At least four career State Department and CIA officials are seeking legal representation, and are complaining that administration officials are trying to intimidate them as they prepare to cooperate with congressional investigators, according to news reports.
President Barack Obama earlier this week said he was unaware of any complaints that Benghazi survivors were being blocked from appearing before Congress, and he promised to look into it.
The Accountability Review Board, the internal State Department panel convened to investigate the attacks, noted in its Dec. 18 report that February 17’s protection in Libya deteriorated just before Stevens’ ill-fated visit to the Benghazi compound.
“There were some troubling indicators of its reliability in the months and weeks preceding the September attacks,” the report said, noting that February 17 had “responded effectively” to blasts at the Benghazi compound in April and June of last year.
“At the time of Ambassador Stevens’ visit, February 17 militia members had stopped accompanying [consulate] vehicle movements in protest over salary and working hours,” the board’s report said.

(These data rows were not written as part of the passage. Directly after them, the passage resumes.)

Computed values

Fe6 Mn1 Pd1 (P4/mmm, #123) | MACE-MPA-0 (machine-learned potential) | elastic constant C44 115.9 GPa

Simulation summary

1. Sc4Mg [I4/m]: r2SCAN meta-GGA volume 24.7 Å³/atom
2. Ca2Pd3AuIn2 [No. 156]: r2SCAN meta-GGA states at Fermi level with spin-orbit coupling 0.43 per eV per atom
3. calcium tetrafluoroborate (Ca(BF4)2) [No. 12]: r2SCAN shifted to the HSE06 gap refractive index at long wavelengths 1.34, electronic permittivity 1.80, refractive index at 589 nm 1.35, birefringence at long wavelengths 0.003, birefringence at 589 nm 0.003, Abbe number 140; vs experiment: Ca(BF4)2 (Pbca): refractive index 1.36 (single crystal, at 589 nm, middle principal value), size of the birefringence 0.002 (single crystal, at 589 nm)
4. AlCr2Se4 [Fd-3m]: r2SCAN meta-GGA shear modulus 27.8 GPa, Young's modulus 74.4 GPa, Poisson ratio 0.34, density 4.96 g/cm³, hydrostatic bulk modulus 75.1 GPa, universal anisotropy index 1.2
Calculated properties

Crystal; Space group; Functional; Result
yttrium molybdenum oxide Y4Mo4O11; No. 55; DFT-HSE06; calculated minimum vertical gap between the valence and conduction bands 1.03 eV
Fe2SbCl8; No. 12; r2SCAN+U+rVV10; mean Fe spin magnetic moment including the spin polarization it induces 4.5 Bohr magnetons
ordered InI0.75Cl0.25; No. 65; r2SCAN+rVV10; E_form -0.56 eV per atom
ordered BaZn2Ge1.5Si0.5; No. 115; DFT-r2SCAN; "second-order elastic constant C11 100 GPa; second-order elastic constant C12 39.4 GPa; second-order elastic constant C13 43.8 GPa; second-order elastic constant C33 103 GPa; second-order elastic constant C44 50.9 GPa; second-order elastic constant C66 40.7 GPa"
yttrium palladium germanide YPd4Ge2; No. 136; DFT-r2SCAN; "EFG tensor eigenvalue Vzz for Y 3.89 ×10²¹ V/m²; Y-site field-gradient asymmetry parameter 0.70; EFG tensor eigenvalue Vzz for Pd -4.58 ×10²¹ V/m²; Pd-site field-gradient asymmetry parameter 0.35; modulus of the palladium nuclear quadrupole coupling e²Qq/h 73.1 MHz; highest NQR transition frequency for Pd 21.4 MHz"
Sc5HfCo6 intermetallic; No. 65; DFT-r2SCAN; "dNN(Hf–Co) 2.69 angstrom; dNN(Sc–Co) 2.70 angstrom"
ScIrPtAl intermetallic; No. 216; DFT-r2SCAN; "Fermi-level DOS projected onto Sc 3d orbitals (per eV per Sc atom) 0.36; Fermi-level DOS projected onto Ir 5d orbitals (per eV per Ir atom) 0.70; Fermi-level DOS projected onto Pt 5d orbitals (per eV per Pt atom) 0.50; Fermi-level DOS projected onto Al 3p orbitals (per eV per Al atom) 0.28"
lanthanum cobalt telluride La6CoTe2; No. 189; r2SCAN+rVV10; "plasma energy 1.52 eV; square root of the mean-square Fermi velocity 1.90 ×10⁵ m/s; ρ0λ product 45.0 ×10⁻¹⁶ Ω m²; lowest plasma frequency ωp 1.13 eV; max. plasma freq. 2.09 eV; ρ0λ along the best axis 26.4 ×10⁻¹⁶ Ω m²"
CsSeF6; No. 166; DFT-r2SCAN; "⟨V_Bader⟩(Cs) 35.7 Å3; ⟨V_Bader⟩(Se) 7.4 Å3; ⟨V_Bader⟩(F) 17.0 Å3"
δ-TaON; -; DFT-r2SCAN; VB1–VB2 splitting 0.00 eV
Ba3Ga2Pb2; Immm; DFT-r2SCAN; "imaginary part of the interband dielectric function at 3 eV 12; imaginary part of the interband dielectric function at 5 eV 5.4"
barium bismuth tin sulfide BaBi2SnS6; No. 146; DFT-HSE06; calculated electronic band gap 1.44 eV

{"compound": "bare W(110)", "system": "reaction MoOF4 → MoF4* + O* at a full inhibitor layer of acetic acid (bound by AcOH → C2H3O2* + ½ H2; 7.4 per nm²), 1.48 nm² cell", "method": "rev-vdW-DF2//r²SCAN+rVV10", "remark": "not checked against measurements; the inhibitors move aside, over an unknown barrier", "reaction energy (from the separated reactants to the adsorbed products) [eV]": -0.52}
{"compound": "a-SiBCN containing 8 at.% H (Si₂₈B₂₄N₅₄C₈H₁₀ cell)", "system": "reaction B-C + NH3 → B-NH2 + H-C of one molecule with one B-C bond, at one 1.64 Å bond picked for a low transition state and for a low product, with the attacked B bonded to 1 N and 2 C, and the leaving C to 2 B and 2 Si at angles of 91°, 117° and 121° to the bond", "method": "r²SCAN+rVV10", "remark": "barely checked against measurements; the glass is a bond-switching model; this glass's gap and easiest reactions may be those of defects; probably about 0.2 eV too low, to judge by coupled cluster on molecules", "transition-state energy (relative to the free gas and the empty glass) [eV]": -0.25, "activation barrier (from the molecule's lowest state beside the bond) [eV]": 1.08}
{"compound": "Si(100)-(2×1) slab with one NH₂ at the same end of every dimer in a row and one H at the opposite end", "system": "surface N atom (bonded to 2 H and Si, and to Hf of the adsorbate; level with the adsorbate-free surface's top heavy atom; one of 2 alike) beside intact adsorbed HfCl4, surface coverage 0.85 nm⁻²", "method": "r²SCAN ΔSCF on r²SCAN+rVV10 geometries", "remark": "its lab check passed, but had no case like this", "core-level N 1s binding energy (from the vacuum level of the adsorbate-free surface, calibrated to one measured line) [eV]": 403.08}
{"compound": "4H-SiC", "space_group": "P63mc", "system": "C on Si's site next to interstitial O, 4H polytype, charge 0, on the Si site with 4 C at 1.88 to 1.89 Å and the C site with 4 Si at 1.88 to 1.90 Å, atom: Si with 1 O at 1.61 Å and 3 C at 1.84 to 1.85 Å, 1.6 Å from the defect", "method": "HSE06 ΔSCF on r²SCAN geometries", "remark": "such values missed their lab check; the frozen core may make Si's shifts 10 to 20% too large", "core-level Si 2p binding-energy shift (relative to the same site in the perfect crystal) [eV]": 0.24, "core-level Si 2p binding-energy shift (relative to the mean over Si's sites in the perfect crystal) [eV]": 0.26}
{"compound": "F-terminated Si₀.₅Ge₀.₅(100)-(2×1) surface with one F per dimer atom", "system": "etch step (*Ge)2SiF2 + HF(g) → (*Ge)SiF3 + *GeH (HF breaking the Si-Ge back bond; once the site has reacted with 1 F2), four-coordinate silicon site, initial bond distances 1.58 and 1.59 Å to fluorine, 2.37 and 2.37 Å to germanium, 1.22 nm² cell", "method": "HSE06-D3(BJ)//r²SCAN+rVV10 with a ωB97M-V cluster correction", "remark": "r2SCAN+rVV10 missed its lab check on barriers; one random arrangement of the alloy", "activation barrier (from the adsorbed state) [eV]": 1.60, "transition-state energy (relative to the separated reactants) [eV]": 1.15, "reverse barrier [eV]": 2.22}
{"compound": "alpha-Al2O3", "space_group": "R-3c", "system": "C on O's site next to N on O's site, charge +2, spin 1/2, about C1 symmetry", "method": "r²SCAN on HSE06 geometries", "net spin on all the Al atoms [electrons]": 0.14, "net spin on all the C atoms [electrons]": 0.55, "net spin on all the N atoms [electrons]": 0.13, "net spin on all the O atoms [electrons]": 0.18}
{"compound": "Ga vacancy near the interface of amorphous Al₂O₃ on amorphous InGaZnO₄", "system": "at a depth of 0.4 Å in amorphous InGaZnO₄ from interface 1", "method": "HISS", "remark": "one site in one model; shallow levels aren't counted; the defect moves or rebonds away from this site; includes a wider rearrangement of the stack", "stable charge with the Fermi level at the VBM of amorphous InGaZnO4 [e]": 3, "stable charge with the Fermi level at the CBM of amorphous InGaZnO4 [e]": -3}
{"compound": "insertion channel of the gas-phase SiF₂ + SiHCl₃ reaction leading to SiHCl₂SiClF₂", "method": "ωB97M-V//ωB97X-D3(BJ)", "Eckart tunneling factor at the highest transition state (100 °C)": 1, "Eckart tunneling factor at the highest transition state (200 °C)": 1, "Eckart tunneling factor at the highest transition state (300 °C)": 1, "Eckart tunneling factor at the highest transition state (400 °C)": 1}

In light of these revelations, Phares told Newsmax he was not surprised that by some accounts the February 17th militia apparently abandoned the mission complex during the Sept. 11 assaults.
“These militias had and have the capacity of entering the realm of deception,” he said, adding that one jihadi doctrine — “Taqiyya” — “says that they will use all that they can to deceive the enemy, to let us think that, basically, they are on our side against [deposed Libyan strongman Moammar] Gadhafi, and when they become strong enough, they will direct their violence against us.”
These militia groups are able to deceive untrained observers because “some of the jihadi enlisters were very disciplined,” Phares told Newsmax. “They are camouflaged. They were not distinguishable from the actual rebels of Libya. They were very systematic.”
He added that top State Department officials may have lacked the expertise in Arabic to determine that the symbols and phrases on February 17’s Facebook pages and in YouTube videos pointed to al-Qaida.
“Not everybody at the higher level of the State Department decision-making process knows Arabic,” Phares said. “You’ve got to know Arabic, but you also have to be knowledgeable in jihadi ideology, chanting and culture.”
Phares contended that these gaffes have led Obama officials to try to block any thorough review of Benghazi because “they are afraid that the American public would realize that the mistake was way beyond the issue of Benghazi.”
The administration’s larger problem, he said, is the collapse of its national-security policy on a strategic level.
“The administration is claiming that al-Qaida is going down, al-Qaida is weak,” Phares said. “At the same time, we’re withdrawing from the region.
“… When we withdraw, when we pull back, when we show signs of weakness, al-Qaida doubles the attacks,” he adds. “You can cover up for one, two or three [assaults], but you can’t stop al-Qaida from attacking.”